» Task: List every group that the text below on the civic space roundtable in Nigeria names as represented "in attendance".

The roundtable which was funded/support by innovation for change, aimed at providing the opportunity for Nigerian Civil Society activists, legal practitioners, and social justice advocates to mobilize in the face of an increasingly repressive and hostile working environment, had in attendance representative of the donor community, civil society groups, academia, legal practitioners and the media.
The roundtable during the discussion noted the following observations;
1.Participants at the roundtable commended the efforts of the Nigerian governments to establish enabling laws and policies for the operations of civil society groups in Nigeria.
2.Civic space which was used by individuals and groups to solve problems and improve lives is increasingly shrinking at an alarming rate in Nigeria and in various parts of the World, with only 3 percent of the World’s 7 billion population living in what is described as an open society.
3.Restriction of freedom of association; freedom of expression; freedom of peaceful assembly has resulted in unlawful arrests and detention of civil society actors in Nigeria and in various parts of the World.
4.Poor governance, violence and corruption globally have contributed immensely to the shrinking civic space.
5.World governments alone are not totally responsible for the issues resulting to shrinking space, civil society organisations are also culpable as most civil society organisations lack the culture of accountability and engage in an unhealthy rivalry and competition for funds.
6.Lack of focus, synergy and continuity among civil society organisations have helped to shrink the space principally due to weak mentorship from first generation NGOs practitioners.
7.Majority of civil society stakeholders are not aware of their roles in protecting and expanding civic space in Nigeria.
Participants at the roundtable recommended the following as a way out of the problems;
1.NGOs should be professional in their programming, avoid drawing attentions to themselves and should as a matter of urgency mainstream accountability into their programmes.
2.Diversity of actors in the civic space is needful for growth, as such civil society organizations should learn to be membership based; to fast-track connection with local communities.
3.Strengthening locally based civil society Organisations to be independent and develop their capacities to function more effectively.

» Source data:
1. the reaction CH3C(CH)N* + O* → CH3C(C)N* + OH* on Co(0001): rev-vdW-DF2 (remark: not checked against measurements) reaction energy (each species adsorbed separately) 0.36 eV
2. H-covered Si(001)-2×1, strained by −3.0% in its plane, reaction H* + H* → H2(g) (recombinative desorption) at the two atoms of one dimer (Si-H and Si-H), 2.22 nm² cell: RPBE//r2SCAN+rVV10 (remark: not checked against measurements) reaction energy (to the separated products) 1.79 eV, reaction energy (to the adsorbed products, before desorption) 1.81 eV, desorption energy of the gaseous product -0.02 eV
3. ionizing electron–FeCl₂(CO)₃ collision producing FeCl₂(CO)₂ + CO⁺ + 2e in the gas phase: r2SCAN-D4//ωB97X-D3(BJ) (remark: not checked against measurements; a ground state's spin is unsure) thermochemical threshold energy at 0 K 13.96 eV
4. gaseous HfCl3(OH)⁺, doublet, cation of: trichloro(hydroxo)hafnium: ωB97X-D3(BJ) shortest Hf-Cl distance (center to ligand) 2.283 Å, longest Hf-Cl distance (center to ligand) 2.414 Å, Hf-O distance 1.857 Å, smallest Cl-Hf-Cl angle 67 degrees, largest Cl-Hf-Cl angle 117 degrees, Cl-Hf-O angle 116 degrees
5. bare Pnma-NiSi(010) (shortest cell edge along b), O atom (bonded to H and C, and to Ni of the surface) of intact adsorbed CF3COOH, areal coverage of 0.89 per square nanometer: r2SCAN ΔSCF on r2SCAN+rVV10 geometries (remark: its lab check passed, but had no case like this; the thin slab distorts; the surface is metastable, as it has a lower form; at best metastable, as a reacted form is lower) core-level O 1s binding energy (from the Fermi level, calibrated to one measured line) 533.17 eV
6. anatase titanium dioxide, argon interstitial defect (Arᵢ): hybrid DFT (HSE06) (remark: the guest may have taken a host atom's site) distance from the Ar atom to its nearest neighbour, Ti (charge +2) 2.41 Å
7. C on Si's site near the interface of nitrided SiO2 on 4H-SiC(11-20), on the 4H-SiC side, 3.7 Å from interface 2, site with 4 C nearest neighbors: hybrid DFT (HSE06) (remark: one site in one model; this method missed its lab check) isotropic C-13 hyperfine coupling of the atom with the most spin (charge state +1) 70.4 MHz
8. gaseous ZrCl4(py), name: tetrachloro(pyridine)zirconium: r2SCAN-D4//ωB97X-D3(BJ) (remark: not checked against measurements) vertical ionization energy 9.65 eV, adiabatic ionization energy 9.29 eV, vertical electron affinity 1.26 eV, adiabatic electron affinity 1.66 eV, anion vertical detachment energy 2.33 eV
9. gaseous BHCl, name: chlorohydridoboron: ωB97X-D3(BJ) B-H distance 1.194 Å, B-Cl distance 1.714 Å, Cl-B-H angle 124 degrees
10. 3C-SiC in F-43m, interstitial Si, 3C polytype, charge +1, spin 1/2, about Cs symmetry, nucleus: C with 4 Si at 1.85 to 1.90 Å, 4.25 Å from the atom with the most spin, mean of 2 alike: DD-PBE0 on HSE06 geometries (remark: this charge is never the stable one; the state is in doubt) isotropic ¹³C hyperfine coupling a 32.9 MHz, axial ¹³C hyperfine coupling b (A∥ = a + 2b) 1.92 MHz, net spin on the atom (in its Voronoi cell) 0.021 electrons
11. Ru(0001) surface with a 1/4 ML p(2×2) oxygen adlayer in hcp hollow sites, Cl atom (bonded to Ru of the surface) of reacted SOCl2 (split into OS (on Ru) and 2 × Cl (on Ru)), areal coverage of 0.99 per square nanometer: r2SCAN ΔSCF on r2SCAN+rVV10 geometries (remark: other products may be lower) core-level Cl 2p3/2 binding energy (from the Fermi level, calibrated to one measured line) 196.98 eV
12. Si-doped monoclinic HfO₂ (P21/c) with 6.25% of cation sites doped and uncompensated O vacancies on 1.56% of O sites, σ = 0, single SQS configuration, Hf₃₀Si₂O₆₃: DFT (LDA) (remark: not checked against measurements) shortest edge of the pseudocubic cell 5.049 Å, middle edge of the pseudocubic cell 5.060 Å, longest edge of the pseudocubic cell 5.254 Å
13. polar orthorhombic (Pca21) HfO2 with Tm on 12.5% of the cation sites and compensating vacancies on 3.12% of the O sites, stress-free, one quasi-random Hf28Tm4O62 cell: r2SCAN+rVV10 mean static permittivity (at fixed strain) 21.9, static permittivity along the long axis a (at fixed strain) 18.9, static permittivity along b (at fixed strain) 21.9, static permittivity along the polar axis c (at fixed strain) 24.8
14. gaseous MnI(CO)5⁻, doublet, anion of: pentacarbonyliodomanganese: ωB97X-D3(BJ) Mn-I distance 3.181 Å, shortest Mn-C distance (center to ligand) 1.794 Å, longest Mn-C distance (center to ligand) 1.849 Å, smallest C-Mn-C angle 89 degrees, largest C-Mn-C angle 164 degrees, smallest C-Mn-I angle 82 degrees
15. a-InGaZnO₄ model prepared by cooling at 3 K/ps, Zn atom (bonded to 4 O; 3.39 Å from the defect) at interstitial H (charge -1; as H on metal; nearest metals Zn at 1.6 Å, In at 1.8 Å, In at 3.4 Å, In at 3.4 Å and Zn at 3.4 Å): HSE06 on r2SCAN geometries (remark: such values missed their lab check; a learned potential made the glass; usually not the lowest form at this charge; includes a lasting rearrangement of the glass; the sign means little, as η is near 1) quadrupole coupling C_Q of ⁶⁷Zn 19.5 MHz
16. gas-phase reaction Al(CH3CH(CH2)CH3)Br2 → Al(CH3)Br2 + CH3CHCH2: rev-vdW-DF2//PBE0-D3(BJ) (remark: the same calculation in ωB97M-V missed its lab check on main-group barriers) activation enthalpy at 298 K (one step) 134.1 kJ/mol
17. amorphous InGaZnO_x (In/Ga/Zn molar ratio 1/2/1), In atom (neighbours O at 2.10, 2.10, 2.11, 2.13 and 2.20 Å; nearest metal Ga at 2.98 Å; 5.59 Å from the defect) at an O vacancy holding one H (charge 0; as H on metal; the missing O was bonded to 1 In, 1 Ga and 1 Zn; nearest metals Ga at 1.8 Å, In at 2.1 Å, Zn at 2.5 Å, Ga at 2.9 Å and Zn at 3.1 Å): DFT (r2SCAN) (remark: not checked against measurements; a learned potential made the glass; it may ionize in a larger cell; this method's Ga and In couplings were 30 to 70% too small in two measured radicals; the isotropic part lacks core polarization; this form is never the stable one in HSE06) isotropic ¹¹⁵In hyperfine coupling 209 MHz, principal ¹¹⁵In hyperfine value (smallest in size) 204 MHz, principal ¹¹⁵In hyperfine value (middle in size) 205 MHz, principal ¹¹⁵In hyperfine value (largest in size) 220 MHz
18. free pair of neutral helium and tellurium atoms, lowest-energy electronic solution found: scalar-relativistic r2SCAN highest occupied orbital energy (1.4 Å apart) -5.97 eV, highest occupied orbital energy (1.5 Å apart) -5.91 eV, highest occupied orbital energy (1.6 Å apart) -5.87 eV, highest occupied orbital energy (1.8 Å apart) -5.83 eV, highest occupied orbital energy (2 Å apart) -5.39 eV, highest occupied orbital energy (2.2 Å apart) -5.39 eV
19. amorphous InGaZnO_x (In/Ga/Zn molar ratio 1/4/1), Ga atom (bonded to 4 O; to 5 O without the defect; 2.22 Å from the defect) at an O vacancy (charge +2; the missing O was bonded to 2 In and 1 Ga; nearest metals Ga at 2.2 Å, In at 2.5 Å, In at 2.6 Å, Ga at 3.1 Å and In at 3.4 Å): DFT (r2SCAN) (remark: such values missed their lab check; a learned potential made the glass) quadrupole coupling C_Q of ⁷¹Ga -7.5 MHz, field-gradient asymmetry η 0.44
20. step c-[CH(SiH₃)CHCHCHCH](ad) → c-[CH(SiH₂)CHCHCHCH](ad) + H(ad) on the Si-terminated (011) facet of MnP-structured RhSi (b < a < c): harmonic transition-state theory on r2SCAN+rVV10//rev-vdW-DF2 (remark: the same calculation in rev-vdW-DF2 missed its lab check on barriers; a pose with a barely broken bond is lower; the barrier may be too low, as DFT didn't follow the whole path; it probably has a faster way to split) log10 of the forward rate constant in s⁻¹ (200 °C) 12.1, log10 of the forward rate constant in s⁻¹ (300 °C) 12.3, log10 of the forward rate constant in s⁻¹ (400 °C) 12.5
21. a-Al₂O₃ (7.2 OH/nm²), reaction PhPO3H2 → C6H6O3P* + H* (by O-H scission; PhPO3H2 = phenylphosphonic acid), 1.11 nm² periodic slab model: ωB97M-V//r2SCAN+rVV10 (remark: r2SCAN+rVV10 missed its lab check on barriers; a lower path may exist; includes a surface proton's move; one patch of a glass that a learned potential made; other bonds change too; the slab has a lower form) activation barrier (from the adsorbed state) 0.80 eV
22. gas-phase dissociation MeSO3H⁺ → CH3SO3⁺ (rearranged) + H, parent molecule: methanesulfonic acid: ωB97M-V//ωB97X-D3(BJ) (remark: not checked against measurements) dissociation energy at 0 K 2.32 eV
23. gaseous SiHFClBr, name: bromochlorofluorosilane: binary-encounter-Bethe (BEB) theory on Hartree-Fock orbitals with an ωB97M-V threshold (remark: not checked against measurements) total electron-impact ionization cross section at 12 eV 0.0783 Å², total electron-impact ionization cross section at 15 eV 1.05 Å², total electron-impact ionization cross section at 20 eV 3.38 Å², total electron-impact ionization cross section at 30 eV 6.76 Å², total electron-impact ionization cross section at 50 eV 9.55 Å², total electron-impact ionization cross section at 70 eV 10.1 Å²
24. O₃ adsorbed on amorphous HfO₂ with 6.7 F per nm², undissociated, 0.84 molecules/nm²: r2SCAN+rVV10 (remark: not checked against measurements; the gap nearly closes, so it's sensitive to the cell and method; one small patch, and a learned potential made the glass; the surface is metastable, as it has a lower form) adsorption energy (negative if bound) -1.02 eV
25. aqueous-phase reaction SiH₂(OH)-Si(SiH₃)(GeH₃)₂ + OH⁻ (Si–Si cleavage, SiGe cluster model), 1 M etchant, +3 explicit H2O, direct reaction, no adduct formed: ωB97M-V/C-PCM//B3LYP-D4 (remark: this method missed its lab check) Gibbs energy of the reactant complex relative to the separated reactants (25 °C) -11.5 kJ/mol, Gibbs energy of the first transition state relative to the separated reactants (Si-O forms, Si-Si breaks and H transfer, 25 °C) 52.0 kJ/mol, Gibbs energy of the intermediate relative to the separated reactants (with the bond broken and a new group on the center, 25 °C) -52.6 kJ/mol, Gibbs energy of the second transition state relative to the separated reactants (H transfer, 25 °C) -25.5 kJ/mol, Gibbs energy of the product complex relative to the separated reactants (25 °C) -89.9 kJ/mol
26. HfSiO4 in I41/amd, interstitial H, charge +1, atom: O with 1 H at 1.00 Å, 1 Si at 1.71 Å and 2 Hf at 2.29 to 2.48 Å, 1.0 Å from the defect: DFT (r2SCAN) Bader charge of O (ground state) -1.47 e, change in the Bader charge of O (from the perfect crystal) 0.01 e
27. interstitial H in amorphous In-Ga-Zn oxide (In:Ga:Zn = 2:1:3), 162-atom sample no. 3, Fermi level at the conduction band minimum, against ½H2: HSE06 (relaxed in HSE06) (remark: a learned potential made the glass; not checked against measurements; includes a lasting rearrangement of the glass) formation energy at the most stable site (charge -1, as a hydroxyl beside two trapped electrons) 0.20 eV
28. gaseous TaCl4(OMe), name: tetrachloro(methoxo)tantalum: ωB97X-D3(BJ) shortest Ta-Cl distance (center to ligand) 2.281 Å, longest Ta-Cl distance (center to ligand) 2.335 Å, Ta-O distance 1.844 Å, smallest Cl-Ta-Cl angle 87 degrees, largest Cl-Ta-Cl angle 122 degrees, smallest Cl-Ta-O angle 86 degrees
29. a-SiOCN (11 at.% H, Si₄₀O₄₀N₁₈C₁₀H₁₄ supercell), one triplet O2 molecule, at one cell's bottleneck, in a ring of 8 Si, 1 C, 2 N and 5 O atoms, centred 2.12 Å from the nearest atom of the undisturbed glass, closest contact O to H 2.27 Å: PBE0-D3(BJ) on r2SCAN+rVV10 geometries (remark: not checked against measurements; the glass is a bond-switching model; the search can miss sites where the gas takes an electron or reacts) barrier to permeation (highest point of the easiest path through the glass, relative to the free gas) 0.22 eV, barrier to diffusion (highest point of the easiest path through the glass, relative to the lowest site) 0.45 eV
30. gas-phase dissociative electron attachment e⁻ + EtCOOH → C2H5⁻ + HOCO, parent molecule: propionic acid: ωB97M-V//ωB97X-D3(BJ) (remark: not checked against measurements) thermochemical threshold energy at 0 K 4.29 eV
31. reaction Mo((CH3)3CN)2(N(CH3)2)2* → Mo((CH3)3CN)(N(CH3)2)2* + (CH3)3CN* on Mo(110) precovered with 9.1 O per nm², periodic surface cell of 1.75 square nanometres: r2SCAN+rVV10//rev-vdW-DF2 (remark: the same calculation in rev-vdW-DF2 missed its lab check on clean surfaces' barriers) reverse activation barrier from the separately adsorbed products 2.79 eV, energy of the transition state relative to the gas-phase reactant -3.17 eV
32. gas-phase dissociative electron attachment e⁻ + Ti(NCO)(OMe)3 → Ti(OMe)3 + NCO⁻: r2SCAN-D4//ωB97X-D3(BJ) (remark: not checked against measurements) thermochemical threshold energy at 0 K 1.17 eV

» Exercise answer:
- the donor community
- civil society groups
- academia
- legal practitioners
- the media